The Month of February

5.2 lbs. That is what I GAINED last month. :sigh: It's my own fault. What do I expect? You eat crap, you become crap, and then you weigh like crap. Right? I have to thank Kyle for the inspiring words he wrote on my last blog on Friday. It really did give me words to thing about. You are truly right. It is me and me alone that can conquer and address my issues with weight loss. I hope I'm ready. I really do but I think I'm not. And I'm afraid I'm just going to keep gaining weight until I hit that point. But I need to stop this. One step at a time right.

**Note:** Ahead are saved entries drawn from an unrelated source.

Surrogate-model predictions for possibly hypothetical materials (not first-principles results).

[ML-r²SCAN] Mg2In4Ag10Ir3 in R-3m: estimated VBM–CBM gap = 0.00 eV
[ML-r²SCAN] NiTaIr4 in P4/mmm, no. 123: free-carrier plasma frequency = 5.37 eV
[ML-r²SCAN] a-Al29.3Hf6.9La2.3O61.4 (remark: a learned potential made the glass): static relative permittivity = 11.6
[ML-r2SCAN on a learned potential's paths] Sr2Cu3O5 in Cmmm, O migration by the vacancy mechanism, charge: -2, path: the easiest: E_mig = 1.05 eV
[ML-r²SCAN] TiWSb in Pnma: bulk resistivity at room temperature = 66 uOhm cm
[ML-HSE06] LaP5 in R32, no. 155: high-frequency dielectric constant = 11.1
[ML-r²SCAN] BaCa2F6 in P4/mmm, no. 123 (remark: without LO-TO splitting): highest optical phonon frequency at Γ = 404 1/cm
[ML-r²SCAN] YPt2Ge in Cmcm: modulus of rigidity (G) = 58 GPa
[an ML model of the study of adsorption in HSE06+D4 (starting from r2SCAN's structures)] Ni5GeP(112) in P4/mmm, no. 123: E_ads of CO (HSE06+D4) = -2.22 eV
[ML-r²SCAN] Sc3Cu2Mo6Bi4C6 in P-3c1, no. 165: formation energy = -0.29 eV atom⁻¹
[ML-r2SCAN+rVV10 with HSE06 band edges] WSe2 in P63/mmc, no. 194, F incorporated on the Se sublattice, in the growth that favours it most (remark: further charges may be stable): defect formation energy at mid-gap = 1.92 eV
[ML-r2SCAN+rVV10] C15H14N2 in Fdd2, no. 43: me* = 5.4 m_e
[ML-r2SCAN+U] FeNb2O7 in P1, no. 1, paired Nb-on-Fe and Fe-on-Nb antisites, charge: 0: swap energy ΔE_swap for two nearby atoms = 0.14 eV
[ML-r2SCAN+U+rVV10] AgMnBr4 in C2/m: formation energy = -0.74 eV atom⁻¹
[ML-HSE06] TlLuGeS3(010) in P21/m, no. 11, from the bulk band edges: VBM depth below vacuum = 4.75 eV
[ML-r2SCAN+rVV10] Rb2PtCl4F2 in I4/mmm, no. 139: me* = 0.84 m_e
[ML-r2SCAN+rVV10] RbNdTe2 in R-3m, no. 166: effective mass of holes = 0.56 m_e
[ML-r2SCAN+rVV10] amorphous Ti48Ta40Pb12 oxide (remark: a learned potential made the glass): material density = 6.30 g/cm³
[ML-r²SCAN] amorphous Sb86Al9Sc5 oxynitride with 9% N (remark: a learned potential made the glass): estimated electronic band gap taking tail states into account = 2.34 eV
[ML-r2SCAN+rVV10] C12H15NO4 in P-1, (121) surface: specific surface energy = 0.15 J m-2
[ML-DD-RSH-CAM] PbBi6O12 in P1, no. 1, O monovacancy (remark: further charges may be stable): (0/+1) charge transition level above the VBM = 1.80 eV
[ML-r²SCAN] Sr3Tc4O12 in Im-3m, no. 229, neutral Sr monovacancy, Sr-rich: formation energy E_f = 6.04 eV
[ML-r2SCAN+rVV10 with HSE06 band edges] Nb5Te4(100)/Zn2SiO4(11-20) Schottky contact (remark: this method failed a lab check): ΦBn = 1.07 eV
[ML-r²SCAN] amorphous Al63Sb37 oxide (remark: a learned potential made the glass): estimated electronic band gap taking tail states into account = 3.06 eV
[ML-r2SCAN+rVV10] 1L-α-In2Se3 (octahedral In down) on a NiAl(110) electrode: work of adhesion W_adh for rigid separation = 2.31 J m-2
[ML-r2SCAN with HSE06 band edges] Zr2Sc6Sn4O21 in R3, interstitial Zr, in the growth that favours it most (remark: further charges may be stable): defect formation energy at mid-gap = 2.55 eV
[ML-r2SCAN+rVV10 with HSE06 band edges] ScAlN2(110) [wurtzite (10-10)]/Sb2Se3(100) heterojunction: valence-band edge of the film above that of the substrate = -0.80 eV
[ML-HSE06] amorphous As88Y12 oxide (remark: a learned potential made the glass): estimated electronic band gap taking tail states into account = 4.44 eV
[an ML model of a dielectric-dependent hybrid + SOC] β-Ga1.75In0.25O3/β-Ga0.5Al1.5O3 heterojunction, strained to β-Ga2O3 (−201) (remark: this method failed a lab check): valence-band edge of the first layer above that of the second layer = 0.50 eV
[ML-r2SCAN+rVV10 with HSE06 band edges] 1L-α-In2Se3 (octahedral In down) on an Al(110) electrode (remark: this method failed a lab check): ΦBn = -0.34 eV
[ML-r²SCAN] Hf in P6/mmm, dilute Tc solute: solution energy E_sol (elemental solute reference) = 0.55 eV
[ML-r2SCAN with HSE06's shift] a-Mg33.2Hf11.4Si2.8O34.7N17.9 (remark: a learned potential made the glass; this method failed a lab check): estimated E_Tauc = 3.76 eV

I had goals for last week they were:

Weekly Goals for 2/22/10:


1. Journal Did for 2 1/2 days

2. Drink 64 ozs of water a day Did for 2 1/2 days

3. Exercise 1 time Nope

4. Meal Plan Yes. But I haven't this week.
 
So I didn't do real good. I think I need to look back and see why I stopped on Wednesday. Why did I stop and not journal anymore or finish drinking my water. What was my trigger? I don't know if I remember what if anything occured that day. My mind is going for me to remember stuff. LOL!
 
I really can't believe it's March 1st already. Two months of the year have come and gone. What do I have to show for it? Absolutely NOTHING. I am at my all time high this year (ok it's only been two months but still) AND I'm knocking on the door of the 160s again. UGH! I so do not want to see the 160s. Don't want to. Not going to. I want my clothes to fit looser. I want them falling off me. I want to look strong and toned! Of course that means I need to start exercising. My unnamed reward (well now it's named since i'm writing it here) is if I can CONSISTENTLY exercise for 6 months I can purchase a working out wardrobe. Whenever I go to Kohls I see the exercise clothes and I just want to purchase them thinking it'll make me work out if I have the "proper" clothes. YEAH RIGHT! I know me. It'll just turn out to be a waste of money. Now if I can get my butt back into exercising and doing it regularly, I can justify the expense!
 
So anyway, this is a lot of rambling etc. That's what happens when I start to reflect and what better way to reflect and figure out where/what I doing/going then the first of the month! So I'm hoping for March to be a MUCH better month than February!

2 comments:

Kyle said...

I'm a big over-analyzer of things and I think you are getting there too...time for some good old fashioned instincts.

Also, I have NO GOALS. I know that sounds crazy, but my only goal is to literally do my BEST every day towards getting more healthy. It keeps things really simple and I don't disappoint myself.

I only need to spend time during each moment of the day making sure that I make the best choices, e.g. exercise versus watch tv, eat good food vs not, log my calories vs not, etc.

When I encounter every choice, I just ask if I will have done my best that day if I choose poorly. I usually make the right choice.

Don't get me wrong, there have been a time or two where exercise wasn't in the cards and I truly felt for that day that I had done my level best with everything I could have. No exercise..so be it. But that also meant I was spot on for food and other things.

No goals actually allows me to keep totally focused on each moment of the day without worrying about a whole list of to-do's for the week, month, etc.

You can do this...you are WORTH it, including buying whatever darned exercise clothes you want. You are WORTH all the good that can come from getting fit and doing what it takes to get there. You are worth it!

MommyofSweetpea said...

Don't be so hard on yourself Heather. You have accomplished so much already and you just need to take one day at a time. You look wonderful and you are a fantastic mother and friend!